The Battle for Britain’s Myths
This month Britain is remembering the Blitz. Last month, it was the Battle of Britain. Old films and original reminiscences about bombing and being bombed have replaced these on fighter battles and "the Few." Publishers hope to extend the time for celebrating our solo stance against Nazi Germany a little longer. A wide range of new books, reviewed by John Gooch this week in the TLS, marks the 70th anniversary of Britain's finest days—from a techno-biography of the Hurricane by Leo McKinstry to the mythical-historical style of Malcolm Brown's Spitfire Summer and the little-known claim, in Anthony J. Cumming's The Royal Navy and the Battle of Britain that credit for the triumphs of 1940 has been unfairly snatched from the Senior Service. On what date did the Battle of Britain begin? Historians disagree. Did the failure of the Blitz prevent Hitler's invasion of Britain? Not much doubt about that.
-------
Work order -> According to the passage on Britain's wartime myths, who wrote the techno-biography of the Hurricane?
-------
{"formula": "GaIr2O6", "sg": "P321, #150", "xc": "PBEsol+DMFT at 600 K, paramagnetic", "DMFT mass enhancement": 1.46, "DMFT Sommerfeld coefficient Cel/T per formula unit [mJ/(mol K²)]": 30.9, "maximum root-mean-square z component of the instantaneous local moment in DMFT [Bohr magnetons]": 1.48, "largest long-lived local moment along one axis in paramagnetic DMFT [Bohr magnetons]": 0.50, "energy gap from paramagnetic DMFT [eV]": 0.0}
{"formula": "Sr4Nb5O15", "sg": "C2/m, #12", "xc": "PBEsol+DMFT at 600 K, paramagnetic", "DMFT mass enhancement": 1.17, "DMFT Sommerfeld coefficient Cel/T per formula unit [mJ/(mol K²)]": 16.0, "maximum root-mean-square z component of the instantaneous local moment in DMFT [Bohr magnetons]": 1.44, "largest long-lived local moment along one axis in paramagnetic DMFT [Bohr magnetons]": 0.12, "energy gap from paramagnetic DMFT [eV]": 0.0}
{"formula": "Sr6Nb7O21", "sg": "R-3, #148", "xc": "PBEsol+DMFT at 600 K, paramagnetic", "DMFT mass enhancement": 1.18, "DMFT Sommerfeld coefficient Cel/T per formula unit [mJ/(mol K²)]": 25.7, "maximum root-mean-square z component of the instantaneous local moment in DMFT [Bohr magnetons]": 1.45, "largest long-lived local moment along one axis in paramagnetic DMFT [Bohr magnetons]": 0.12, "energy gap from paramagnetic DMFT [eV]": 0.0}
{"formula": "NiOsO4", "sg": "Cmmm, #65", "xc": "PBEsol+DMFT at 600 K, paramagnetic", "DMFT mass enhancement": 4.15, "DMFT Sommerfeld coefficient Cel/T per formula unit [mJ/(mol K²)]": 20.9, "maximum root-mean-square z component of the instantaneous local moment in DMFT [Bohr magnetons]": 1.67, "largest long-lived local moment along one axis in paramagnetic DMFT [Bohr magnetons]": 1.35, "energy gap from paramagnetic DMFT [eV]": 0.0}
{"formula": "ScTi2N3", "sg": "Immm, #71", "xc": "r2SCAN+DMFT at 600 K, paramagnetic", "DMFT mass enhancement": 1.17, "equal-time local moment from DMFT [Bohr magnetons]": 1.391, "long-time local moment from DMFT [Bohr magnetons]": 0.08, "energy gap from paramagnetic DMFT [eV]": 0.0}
-------
Problem solution -> Leo McKinstry